In Wheat That Springeth Green, we see things through Joe Hackett’s eyes, first as a child and later as the priest he becomes. Unlike Urban, Joe is seldom at ease, always a bit out of place, and forever trying to figure out what’s going on—really going on — as if with the aid of a manual. “What’s wrong with this picture?” Joe asks himself after a little gathering he has planned at his rectory fizzles out and he has been abandoned to watch the baseball game on TV alone. “Nothing really, he told himself. The curate was entertaining in his room so as not to interfere with the game, the visiting priest was a fair-weather fan, if that, and so, really, nothing was wrong — it meant nothing, nothing personal that the pastor sat alone. He didn’t like it though.”
If Morte D’Urban presents the world as temptation, Wheat That Springeth Green presents rejection of the world as pretty tempting too. Urban is worldly; Joe wants to be otherworldly. As a seminarian and young priest, he affects the life of a contemplative. He’s a bit of a fanatic, in fact. But he cannot ignore the conditions around him. Cleanliness matters a little more to him than godliness, while heat — an almost constant presence — exacerbates the problem of dealing with other people. Heat, people; heat and people: Joe resorts to drink as a way of bearing up under both.
The set-up at the rectory at Joe’s first assignment is emblematic of the state of the world. There life is lived under the sway of Mrs Cox, the last in my father’s line of formidable housekeepers. Her dog attacks the priests’ ankles; her TV, running loud and long, is an obnoxious presence. Why is it so? Joe’s epiphany comes when he spots the horny, prayer-scarred knees and dog-bitten ankles of the pastor, Fr Van Slaag. He realizes that the old man is using Mrs Cox and her dog as crosses, “as a means of sanctification and salvation — making life make sense, which it otherwise wouldn’t.”

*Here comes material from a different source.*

Simulation summary

PBEsol on HSE06 geometries gives N at an interstitial site (Nᵢ) in 4H-silicon carbide (4H polytype, charge +2, spin 1/2, about Cs symmetry, nucleus: C with 4 Si at 1.84 to 1.90 Å, 3.66 Å from the atom with the most spin, mean of 4 alike) an isotropic ¹³C hyperfine coupling a of 7.40 MHz, an axial ¹³C hyperfine coupling b (A∥ = a + 2b) of 2.98 MHz and a net spin on the atom (in its Voronoi cell) of 0.027 electrons. transition-state theory on HSE06-D3(BJ)//r2SCAN+rVV10 predicts that bis(ethylcyclopentadienyl)ruthenium adsorbed on a full inhibitor layer of (dimethylamino)trimethylsilane (bound by SiMe3(NMe2) + H* → SiC3H9* + C2H7N; 2.0 per nm²), less one molecule per cell, on β-Si3N4(0001) with 6.0 OH and 6.0 NH per nm² (1.50 nm² cell) (remark: not checked against measurements; the slab has a lower form; with estimated vibrations) has a Arrhenius activation energy of molecular desorption (250 °C) of 1.06 eV, a log10 of the rate constant of molecular desorption in s⁻¹ (150 °C) of 5.6, a log10 of the rate constant of molecular desorption in s⁻¹ (250 °C) of 8.1 and a log10 of the rate constant of molecular desorption in s⁻¹ (350 °C) of 9.7. CCSD(T)//ωB97X-D3(BJ) gives the gas-phase dissociative electron attachment e⁻ + Ga(allyl)2 → Ga(allyl) + allyl⁻ (remark: not checked against measurements) a thermochemical threshold energy at 0 K of 0.17 eV. r2SCAN+rVV10//rev-vdW-DF2 gives the reaction Al(N(CH3)2)(C2H5)2* → Al(C2H5)2* + N(CH3)2* on Al-terminated Al3Ta(110) (remark: this method puts whole depositions too far uphill) a reaction energy (each species adsorbed separately) of 0.50 eV. optB88-vdW//r2SCAN+rVV10 gives the reaction SiMe3Cl → SiC2H6* + CH3* + Cl* (SiMe3Cl = chlorotrimethylsilane) on clean Ru(0001) (1.01 nm² surface unit cell) (remark: r2SCAN+rVV10 missed its lab check on barriers) an activation barrier (from the adsorbed state) of 0.70 eV and a transition-state energy (relative to the separated reactants) of -0.06 eV. rev-vdW-DF2//r2SCAN+rVV10 gives the reaction HCl(g) → HCl(surface, split or whole) on pristine rutile TiO₂(110) after adsorption of 1.7 HCl/nm² (surface unit cell of 1.15 nm²) (remark: not checked against measurements; sensitive to the slab's thickness) a mean reaction energy (from zero up to this coverage) of -1.28 eV and a mean reaction energy (from 0.9 per nm² up to this coverage) of -1.24 eV. ωB97M-V//ωB97X-D3(BJ) predicts that gaseous COBr⁺ (cation of: bromooxocarbon) has a ground-state spin multiplicity of 1. LAK on r2SCAN geometries predicts that an O atom (bonded to 1 In and 2 Zn; 3.51 Å from the defect) at interstitial H (charge -1; as H on metal; nearest metals Zn at 1.7 Å, Zn at 1.7 Å, Zn at 2.4 Å, Zn at 2.5 Å and Zn at 3.0 Å) in non-crystalline InGaZnO₄ formed by cooling at 270 kelvin per picosecond (remark: such values missed their lab check; a learned potential made the glass; usually not the lowest form at this charge) has a quadrupole coupling C_Q of ¹⁷O of 4.66 MHz. scalar-relativistic r2SCAN predicts that a pair of neutral Rb and Hf atoms in vacuum (most stable electronic state found, plus sign indicates excess positive charge on the Hf side) has a dipole moment (0.35 Å apart) of -1.51 D, a dipole moment (0.4 Å apart) of 0.56 D, a dipole moment (0.45 Å apart) of 1.24 D, a dipole moment (0.5 Å apart) of -1.12 D, a dipole moment (0.6 Å apart) of -3.46 D and a dipole moment (0.7 Å apart) of -3.32 D. LAK on r2SCAN geometries predicts that an O atom (bonded to 2 In and 2 Zn at 1.89 to 2.29 Å) in a-In–Ga–Zn–O with cation ratio In:Ga:Zn = 2:1:1 (pristine structure from quench run 5) (remark: such values missed their lab check; a learned potential made the glass) has a quadrupole coupling C_Q of ¹⁷O of 2.49 MHz. ωB97M-V/SMD//B3LYP-D4 predicts that Si nitride Si-N bond cleavage by HF₂⁻ (Si(NHSiH₃)₂(NH₂)-NHSiH₃ cluster, aqueous phase) (3 additional explicit water molecules, 1 M etchant, associative mechanism) (remark: this method missed its lab check) has an electronic energy of the reactant complex relative to the separated reactants of -50.7 kJ/mol, an electronic energy of the first transition state relative to the separated reactants (Si-F forms) of -43.9 kJ/mol, an electronic energy of the first intermediate relative to the separated reactants (adduct) of -116.4 kJ/mol, an electronic energy of the second transition state relative to the separated reactants (2 H transfers) of -31.1 kJ/mol, an electronic energy of the second intermediate relative to the separated reactants (adduct) of -39.2 kJ/mol and an electronic energy of the third transition state relative to the separated reactants (H transfer) of -31.3 kJ/mol. rev-vdW-DF2 predicts that the elementary step CH₃CH₂CH₂* + * → CH₃CH₂CH* + H* on Mo₃Si(110) with Si termination (remark: not checked against measurements) has a reaction energy (each species adsorbed separately) of 0.66 eV. HSE06 gives Si on Al's site next to a vacancy of Al in α-Al2O3 (space group R-3c) (charge 0, spin 1, about C1 symmetry, nucleus: Al with 6 O at 1.84 to 1.99 Å, 1.87 Å from the atom with the most spin, mean of 2 alike) a quadrupole coupling eQVzz/h of ²⁷Al of -1.86 MHz, a field-gradient asymmetry η of 0.36, a net spin on the atom (in its Voronoi cell) of -0.004 electrons, a net s spin on the atom (in its PAW sphere) of -0.002 electrons and a net p spin on the atom (in its PAW sphere) of -0.004 electrons. PBE0-D3(BJ)//ωB97X-D3(BJ) gives gaseous RuF5 (name: ruthenium pentafluoride) (remark: not checked against measurements) a vertical ionization energy of 12.85 eV, an adiabatic ionization energy of 12.14 eV and a vertical electron affinity of 3.90 eV. r2SCAN+rVV10 gives Ti-substituted Pca2₁ Hf₀.₅Zr₀.₅O₂, 6.25% of cation sites (in-plane cell vectors of the polar phase's (111) plane scaled by +3% biaxial strain, own orientation of lowest energy, one special quasi-random Hf₁₅Zr₁₅Ti₂O₆₄ cell) a mean Bader charge of Ti of 2.36 e, a mean Bader charge of Hf of 2.73 e, a mean Bader charge of Zr of 2.69 e and a mean Bader charge of O of -1.34 e. transition-state theory on r2SCAN+rVV10 gives the etch step (*O)2Si(OH)2 + HF(g) → (*O)2SiF(OH) + H2O(g) (HF replacing OH, with a neighbouring group of the surface as the proton's relay) on α-quartz SiO₂(0001) with a geminal silanol density of 9.7 × 10^14 OH/cm² (surface unit cell of 1.44 nm²) (remark: this method missed its lab check on barriers; a lower path may exist) a log10 of the rate of crossing the barrier in s⁻¹ (from the gas at 1 Torr, per free site, 25 °C) of -8.9, a log10 of the rate of crossing the barrier in s⁻¹ (from the gas at 1 Torr, per free site, 250 °C) of -4.3, a log10 of the rate of crossing the barrier in s⁻¹ (from the gas at 1 Torr, per free site, 600 °C) of -1.9, a log10 of the rate constant of crossing the barrier in s⁻¹ (from the adsorbed state, 25 °C) of -7.9, a log10 of the rate constant of crossing the barrier in s⁻¹ (from the adsorbed state, 250 °C) of 0.6 and a log10 of the rate constant of crossing the barrier in s⁻¹ (from the adsorbed state, 600 °C) of 5.1. B2GP-PLYP-D3(BJ)//ωB97X-D3(BJ) gives the gas-phase dissociation GeCl(OMe) → GeCl + OCH3 (remark: not checked against measurements) a bond dissociation energy at 0 K of 3.98 eV. transition-state theory on r2SCAN+rVV10 gives the reaction O-H* + butanal → O-(butanal·H)* on amorphous MoO₃ with 4.1 × 10¹⁴ OH/cm² (model of Mo native oxide) (surface cell area 1.46 nm², p = 10 Pa) (remark: this method missed its lab check on sticking probabilities; an upper limit; from a constrained structure, not a true saddle; one patch of a glass that a learned potential made; the product can fall back, so it assumes a further step that takes 1 s; with estimated vibrations) a log10 of the net rate per site in s⁻¹, ignoring competing reactions (150 °C) of -1.9, a log10 of the net rate per site in s⁻¹, ignoring competing reactions (250 °C) of -4.3, a log10 of the net rate per site in s⁻¹, ignoring competing reactions (350 °C) of -6.0 and a log10 of the net rate per site in s⁻¹, ignoring competing reactions (450 °C) of -7.2. r2SCAN+rVV10 gives the reaction thiophene → C4H4S* (with its ring open) on clean W(110) (1.13 nm² surface unit cell) (remark: not checked against measurements) a reaction energy (from the separated reactants to the adsorbed products) of -4.71 eV. r2SCAN ΔSCF on r2SCAN+rVV10 geometries gives a surface O atom (bonded to 2 Hf, and to Hf of the adsorbate; 0.6 Å below the adsorbate-free surface's top heavy atom) beside the adsorbed product of the step O-H* + O-Hf(MeCp)2(OMe)* → (O)2Hf(MeCp)2* + MeOH (earlier: Hf(MeCp)2Me(OMe) binds at O-H and loses Me as CH4) on monoclinic HfO₂(-111) hydroxylated to 2.3 bridged and 2.3 terminal OH groups/nm² (coverage 0.76 × 10¹⁴ cm⁻²) (remark: its lab check passed, but had no case like this; the product may have lower forms) a core-level O 1s binding energy (from the vacuum level of the adsorbate-free surface, calibrated to one measured line) of 535.21 eV, a core-level O 1s binding-energy shift (relative to the substrate's own line) of 0.01 eV, an initial-state part of the O 1s shift (relative to the substrate's own line) of 0.04 eV and a final-state (screening) part of the O 1s shift (relative to the substrate's own line) of -0.03 eV. PBEsol + Kubo-Greenwood predicts that randomly placed interstitial N atoms in Al3Sc (space group Pm-3m) (2.9 per 100 lattice sites, atoms at rest, averaged over directions) (remark: not checked against measurements; over 15% unsure, as the sampled cells differ) has a residual resistivity of 42.8 μΩ cm and a residual resistivity per defect concentration of 15 μΩ cm per % of sites. r2SCAN ΔSCF on r2SCAN+rVV10 geometries predicts that a Mg atom (bonded to 2 C, and to 4 Mo of the surface) of intact adsorbed MgCp2 on clean Mo(110) (coverage 0.89 × 10¹⁴ cm⁻²) (remark: not checked against measurements; partly dissociated, with a bond stretched by over 18%) has a core-level Mg 2p3/2 binding-energy shift (relative to Mg bonded to 10 C in gaseous MgCp2, after adding the adsorbate-free surface's work function) of -2.27 eV, an initial-state part of the Mg 2p3/2 shift (relative to Mg bonded to 10 C in gaseous MgCp2, after adding the adsorbate-free surface's work function) of 0.70 eV and a final-state (screening) part of the Mg 2p3/2 shift (relative to Mg bonded to 10 C in gaseous MgCp2, after adding the adsorbate-free surface's work function) of -2.97 eV. HSE06 on r2SCAN geometries predicts that an O atom (bonded to 2 In, 1 Ga and 1 Zn; 3.06 Å from the defect) at an O vacancy (charge +2; the missing O was bonded to 3 In and 1 Ga; nearest metals In at 2.3 Å, In at 2.3 Å, Ga at 2.5 Å, In at 2.6 Å and In at 3.4 Å) in a-In–Ga–Zn–O with cation ratio In:Ga:Zn = 5:1:3 (remark: such values missed their lab check; a learned potential made the glass) has a quadrupole coupling C_Q of ¹⁷O of 2.45 MHz. r2SCAN+rVV10 gives the reaction Ge2H6(g) → GeH3* + GeH3* (dissociative adsorption) at the two atoms of one dimer (bare Si and bare Si) on Si(001)-2×1 with H background coverage around the reaction site and one Sb atom just beneath that site (surface cell area 2.36 nm²) a zero-point correction to the activation barrier (from the adsorbed state) of -0.07 eV, a zero-point correction to the transition-state energy (relative to the separated reactants) of -0.05 eV, a zero-point correction to the adsorption energy before reaction of 0.02 eV and a zero-point correction to the reaction energy (from the separated reactants to the product) of 0.03 eV. scalar-relativistic r2SCAN predicts that a pair of neutral Br and Rh atoms in vacuum (lowest-energy electronic solution found, vs. two non-interacting atoms) (remark: not checked against measurements) has an interaction energy (0.9 Å apart) of 288.9 eV, an interaction energy (1 Å apart) of 178.8 eV, an interaction energy (1.1 Å apart) of 110.3 eV, an interaction energy (1.2 Å apart) of 67.97 eV, an interaction energy (1.3 Å apart) of 41.69 eV and an interaction energy (1.4 Å apart) of 25.15 eV. HSE06 gives the C-C pair (Cᵢ–Cᵢ) in diamond (carbon) (charge +1, spin 1/2, about C2h symmetry, nucleus: C with 4 C at 1.41 to 1.56 Å, 3.25 Å from the atom with the most spin, mean of 2 alike) a principal ¹³C hyperfine value (smallest in size) of 12.2 MHz, a principal ¹³C hyperfine value (middle in size) of 12.3 MHz, a principal ¹³C hyperfine value (largest in size) of 20.7 MHz and a core-polarization part of the isotropic ¹³C hyperfine coupling of -2.51 MHz. B3LYP-D4/C-PCM predicts that transition state 2 of the Si(OH)₃-OSiH₃ + OH⁻ reaction in aqueous solution (Si–O scission, cluster model of SiO₂) (3 further explicit waters, etchant at 1 mol/L, associative path; at this point: Si-O breaks) has a Si-O distance (bond to the leaving group) of 2.270 Å and a magnitude of the imaginary frequency of 200 cm-1. r2SCAN+rVV10 predicts that one NH3 molecule in amorphous hydrogenated silicon nitride (SiN:H) with 20 atomic percent hydrogen (simulation cell Si₄₄N₆₂H₂₆) (saddle point at a single cell's diffusion bottleneck, in an Si8N8 ring, centered 1.26 Å from the closest atom of the guest-free glass, closest contact d(H–N) = 1.48 Å) (remark: the glass is a bond-switching model; for the intact gas, which may also react with the glass) has a Bader charge of the molecule of -0.07 e, a longest bond length in the molecule of 1.061 Å, a largest displacement of an atom of the glass of 1.62 Å and a strain energy of the glass of 2.09 eV. B2GP-PLYP-D3(BJ)//ωB97X-D3(BJ) gives cleavage of the C(OH)₂–O bond in gas-phase CO(OH)₂ (parent molecule: carbonic acid) (remark: not checked against measurements) a bond dissociation energy at 0 K of 6.69 eV. r2SCAN+rVV10 predicts that polar orthorhombic HfO₂ (S.G. 29, Pca21), 1.56% O site vacancies, uncompensated ((001) film at -2% biaxial strain, Hf32O63 cell, uniform polarization reversal through the tetragonal structure) (remark: not checked against measurements) has a switching barrier of 86.3 meV per formula unit, an energy of the reversed state relative to the start, with the dopants left in place of 0.0 meV per formula unit and a spontaneous polarization (half the charge switched along c) of 60.6 μC/cm². rev-vdW-DF2 predicts that adsorbed SiI on Si–Ti-terminated C54-TiSi₂(131) (lattice constants ordered a < b < c) (remark: the surface itself rearranges; some starts fell apart, so it may be short-lived) has a net Bader charge on the adsorbate of -0.45 e, a work function change on adsorption (one adsorbate per 1.11 nm²) of 0.17 eV and a highest harmonic wavenumber of the adsorbate of 312 cm-1. RPBE on r2SCAN+rVV10 geometries predicts that one calcium atom on an unsupported 1H-phase WS₂ monolayer with one sulfur vacancy on the upper side (remark: the same calculation in r2SCAN+rVV10 missed its lab check) has a binding energy (at its deepest site, against the free atom, positive if bound) of 2.53 eV, an energy relative to the free atom (at the transition state for passing through) of 6.30 eV, an energy relative to an adatom on the pristine sheet (at its deepest site) of -2.28 eV and an energy relative to an adatom on the pristine sheet (at the transition state for passing through) of 6.55 eV.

My father was drawn to priests as a subject because their lives are rich in anomaly, in the tensions and contradictions between earthly and spiritual goals that make moral scrutiny interesting. Time-serving, empire-building, reforming, all take on further moral complexity in the context of the priesthood. Beyond that, though, the predicament of the priest had a gruesome and particular fascination for him. To many young men of his generation, the problem of a religious vocation boiled down to what one would have to give up in order to assume what was, after all, a good place in this world — not to mention excellent chances for a better one in the next. But to a man like my father, the real problem seemed less giving things up than taking them on: taking on people, specifically.